Hacker News new | ask | show | jobs
by SubiculumCode 2775 days ago
I am not a machine learning expert, but could not these adversarial example issues be resolved by solving an image classification problem by (1)producing multiple non-equivalent classification solutions with adequate accuracy, then (2)fusion (e.g. voting) to produce a consensus classification? (3) Maybe random shuffling of which X of Z solutions get to vote in each classification attempt.

What might fool one solution might not fool another, and adversarial examples seem to depend on idiosyncrasies of a particular solution.

3 comments

When we do that (and we usually do it for accuracy improvements, not resistance to atrack, that happens at the same time for the same reasons - adversarial examples are a misclassification problem), we change the exact attack that breaks the system, but there is no 100% accurate system - and since it's completely foreign, the examples that a machine would misclassify would likely not confuse a human.

The issue is classification currently relies on a very small embedding of the data which is pattern-matched, with no semantics. It has no way of telling that the difference between a dog and an elephant ISN'T that noise gradient, at least some of the time!

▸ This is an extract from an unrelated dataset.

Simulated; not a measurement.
{"formula": "Rb2Sn3Cl8", "space_group": "C2/m", "property": "relaxed structure and formation energy", "method": {"name": "r²SCAN+rVV10", "program": "dft"}, "notes": ["A learned potential took the relaxation's first steps, and DFT finished it. No distortion of lower symmetry was looked for, except any that an order of spins or orbitals brings, so the crystal may be unstable against one.", "The values with spin–orbit coupling rest on a further run, with no atom moved. All the others leave it out.", "The hull is built from a list of measured and predicted phases of these elements, in the same method. Most of those were relaxed by a learned potential and then loosely by DFT, which in a few left the potential's cell as it was.", "A label such as Sn1 counts that element's sites, in the structure's order.", "The formation energy is relative to bcc Rb, grey Sn and Cl₂ molecules.", "Our list of phases has no other structure of this formula, so none was compared.", "The gap of a halide in r²SCAN+rVV10 is typically 25 to 35% too narrow, by our tests."], "caution": "Some of these results are doubtful; see the notes after them.", "values": {"formation_energy_eV_per_atom": -1.51, "energy_above_hull_meV_per_atom": 82, "cohesive_energy_eV_per_atom": 3.24, "band_gap_eV": 3.04, "gap_is_direct": false, "least_direct_gap_eV": 3.14, "density_g_per_cm3": 3.17, "volume_Å3_per_atom": 32.62, "magnetic_order": "none", "formation_energy_with_spin_orbit_eV_per_atom": -1.502, "band_gap_with_spin_orbit_eV": 3.0, "least_direct_gap_with_spin_orbit_eV": 3.09, "dimensions_of_bonding": 3, "is_polar": false, "nearest_neighbours_Å": {"Sn–Cl": 2.66, "Rb–Cl": 3.23}, "neighbours": {"Rb": "6 Cl at 3.23 to 3.33 Å [distorted RbCl₆ trigonal prism]", "Sn1": "6 Cl at 2.85 Å [SnCl₆ octahedron, angles 83 to 97°]", "Sn2": "6 Cl (2 at 2.66, 2 at 2.79 and 2 at 3.16 Å)", "Cl1": "3 Sn (1 at 2.85 and 2 at 3.16 Å) and 1 Rb at 3.33 Å", "Cl2": "2 Sn at 2.66 Å (98° apart) and 1 Rb at 3.23 Å", "Cl3": "2 Sn at 2.79 and 2.85 Å (96° apart) and 2 Rb at 3.24 and 3.32 Å"}, "shortest_distances_of_other_pairs_Å": {"Sn–Sn": 3.56}, "lowest_mixture_of_other_formulas": [{"formula": "RbSn2Cl5", "space_group": "I4/mcm", "share_of_atoms": 0.615, "formation_energy_eV_per_atom": -1.53, "structure_is_by_analogy": true}, {"formula": "RbSnCl3", "space_group": "P2_1/c", "share_of_atoms": 0.385, "formation_energy_eV_per_atom": -1.691, "structure_is_by_analogy": true}], "energy_above_that_mixture_meV_per_atom": 82}, "structure": {"cell": {"a": 15.581, "b": 7.58, "c": 7.582, "beta": 108.7}, "sites": [["Rb", "4i", 0.2663, 0, 0.8029], ["Sn", "2a", 0, 0, 0], ["Sn", "4h", 0, 0.2346, 0.5], ["Cl", "4i", 0.1331, 0, 0.3603], ["Cl", "4i", 0.399, 0, 0.551], ["Cl", "8j", 0.105, 0.2489, 0.8744]], "relaxed_in": "r²SCAN+rVV10", "before_relaxation": {"source": "a calculated one from the Alexandria database", "space_group": "C2/m", "cell": {"a": 15.918, "b": 8.618, "c": 7.422, "beta": 109.22}, "sites": [["Rb", "4i", 0.2706, 0, 0.8339], ["Sn", "2a", 0, 0, 0], ["Sn", "4h", 0, 0.2581, 0.5], ["Cl", "4i", 0.1068, 0, 0.4024], ["Cl", "4i", 0.3934, 0, 0.5479], ["Cl", "8j", 0.1074, 0.227, 0.8919]]}}, "notes_on_the_results": {"notes": ["The crystal's relaxation moved far from the starting structure.", "Through its 6 Cl, each Sn shares edges with 4 Sn. That count leaves out Rb.", "No moments survive from a start with parallel spins.", "The band gap is indirect, from a point near k = (0, 0.47, 0.5) to the zone-boundary point k = (1, 0, 0). The least direct gap lies at the zone-boundary point k = (0.5, 0.5, −0.5). Here k is in the reciprocal axes of the conventional cell."], "on_the_method": {"known_error": "On compounds with a large volume per atom in our tests, it missed measured formation enthalpies by 0.06 eV per atom and volumes by 1.7% on average. Its competing phases and elements may have used any of our builds. Put on one zero, their energies agreed within 0.13 meV per atom in nine of ten, but about one magnetic run in fifty ended in another state."}}, "run_times": {"relaxation_and_ground_state": ["The learned potential PET-MAD, first guess at the structure, which DFT may not use (13 atoms): 12 s on 4 vCPUs (AMD EPYC).", "r²SCAN+rVV10 single point, 2 runs (13 atoms): 12 s (16 k-points) and 25 s (24 k-points, spin-polarised) on 4 vCPUs (Intel Xeon).", "r²SCAN+rVV10 single point (13 atoms, 96 k-points): 4 s on 16 vCPUs (AMD EPYC).", "r²SCAN+rVV10 relaxation, 2 runs (13 atoms): 3 s (3×3×3 k-mesh, 2 steps) and 8 s (24 k-points, 11 steps) on 16 vCPUs (AMD EPYC).", "r²SCAN+rVV10 single point with band energies, 3 runs (13 atoms, 3×3×3 k-mesh): from 5 s (bands at 71 k-points) to 15 s (bands at 79 k-points) on 16 vCPUs, summing to 28 s.", "r²SCAN+rVV10+SOC single point with band energies (13 atoms, 16 k-points, bands at 12 k-points): 21 s on 16 vCPUs (Intel Xeon).", "Together these used 20 vCPU-minutes."]}}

Some of them yeah. There is active research on this. But it is also possible to create adversarial images for soft voting ensembles of the 6 most popular architectures. Those strong adversarial images that beat the consensus, also have a large chance to fool new neural network architectures that the adversarial image creator never had access to.
Or just adding a small amount of random noise to the input, which would wipe out the carefully constructed attack.
You can try out this technique at https://github.com/google/unrestricted-adversarial-examples My guess is it would have the same result as adding noise to the normal images too (resulting in a slightly worse performance overall).